### Required action
According to the blog posts on alternative and democratic education, in which town and county is the Acorn school located?

Friday 6 November 2009

Yeah found a new alternative school...

From an article in the TES magazine this month I discovered the Acorn school in Nailsworth, Gloucestershire: a Steiner inspired independent school whose pupils are admitted to university (according to the head anyway) with no exams under their belts at all. This is one of the things I personally believe could be a tipping point if their ever was to be a move towards a freer more democratic education: if universities were to begin to accept pupils without exam qualifications from a number of schools then people would be forced to sit up and take notice. Especially pupils who are most closely exposed to the unfairness of formal examinations. Acorn School.

Sunday 7 June 2009

King Alfred's School

Tah-dah! My first success in my mission to seek out each and every 'slightly different' school in the UK. I had never heard of this place before but it sounds AMAZING! Its not necessarily that outrageously different from anywhere else- it just sounds sensible. Here is how they describe themselves:

"KAS continues to stand out from the prevailing educational environment as a school that achieves academic success without excessive pressure and social success through the development of relationships and responsibility rather than external discipline. Co-education, mixed ability, all ages and non-denomination are some essential and enduring characteristics. Informality is typified by the use of first names, the absence of uniform and as few rules as can be managed within a community. Above all, it is a school that is genuinely loved by students, parents and staff alike."

I find it interesting that they describe themselves repeatedly as both secular and non-denominational.

Wednesday 13 May 2009

Democratic Education International Seminar

Thanks to Kim for this
01 Jul 09 - 08 Jul 09
Transnational Perspectives on Democratic Education: an intensive international seminar and taught course

Institute of Education, University of London

In association with University of Wisconsin Madison; University of Melbourne; International Centre for Education for Democratic Citizenship

This intensive programme aimed at educators combines keynote lectures by world renowned academics; active workshops involving the keynotes and a programme of visits. It is offered as an accredited master’s module and will also be of interest to doctoral students and those seeking a one-off refreshing short course.

Confirmed speakers include: Michael Apple, Diana Hess, Gloria Ladson-Billings from Madison; Johanna Wyn and Julie McLeod from Melbourne; Michael Fielding, David Gillborn, Ann Phoenix, Hugh Starkey from London.

Activities and workshops include: seminar hosted by Parliamentary Education Service; visit to schools implementing human rights and citizenship education; whole school human rights education with UNICEF UK and Amnesty International; using multicultural resources of Museum of London; new media and democratic participation.

Participants will join an online pre-sessional forum hosted on a specially developed website and moderated by course faculty.

### Excerpted data
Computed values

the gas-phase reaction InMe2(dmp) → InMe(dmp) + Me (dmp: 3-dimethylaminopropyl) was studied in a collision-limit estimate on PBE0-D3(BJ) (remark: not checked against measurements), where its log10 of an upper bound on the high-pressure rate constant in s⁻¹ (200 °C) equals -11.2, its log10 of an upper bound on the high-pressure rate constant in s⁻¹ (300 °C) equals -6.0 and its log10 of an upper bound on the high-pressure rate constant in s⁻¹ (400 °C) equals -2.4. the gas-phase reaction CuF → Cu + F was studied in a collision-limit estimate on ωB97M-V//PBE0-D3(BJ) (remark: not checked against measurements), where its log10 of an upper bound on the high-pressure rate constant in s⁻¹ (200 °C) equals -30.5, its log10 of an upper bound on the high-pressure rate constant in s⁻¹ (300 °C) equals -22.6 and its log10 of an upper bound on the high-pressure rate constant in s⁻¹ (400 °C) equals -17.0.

==

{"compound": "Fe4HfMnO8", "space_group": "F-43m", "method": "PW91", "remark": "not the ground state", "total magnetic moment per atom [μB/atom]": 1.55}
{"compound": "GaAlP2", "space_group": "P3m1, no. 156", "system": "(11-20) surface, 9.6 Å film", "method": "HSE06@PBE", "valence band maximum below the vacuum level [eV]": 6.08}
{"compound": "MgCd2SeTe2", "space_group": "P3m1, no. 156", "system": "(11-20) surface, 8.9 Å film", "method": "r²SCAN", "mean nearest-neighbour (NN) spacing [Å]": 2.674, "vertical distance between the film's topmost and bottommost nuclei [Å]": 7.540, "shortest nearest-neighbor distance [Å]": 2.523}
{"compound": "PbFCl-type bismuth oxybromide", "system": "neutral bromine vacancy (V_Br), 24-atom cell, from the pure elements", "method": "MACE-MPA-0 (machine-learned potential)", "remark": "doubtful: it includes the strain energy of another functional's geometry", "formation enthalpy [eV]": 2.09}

### Solved exercise
Nailsworth, Gloucestershire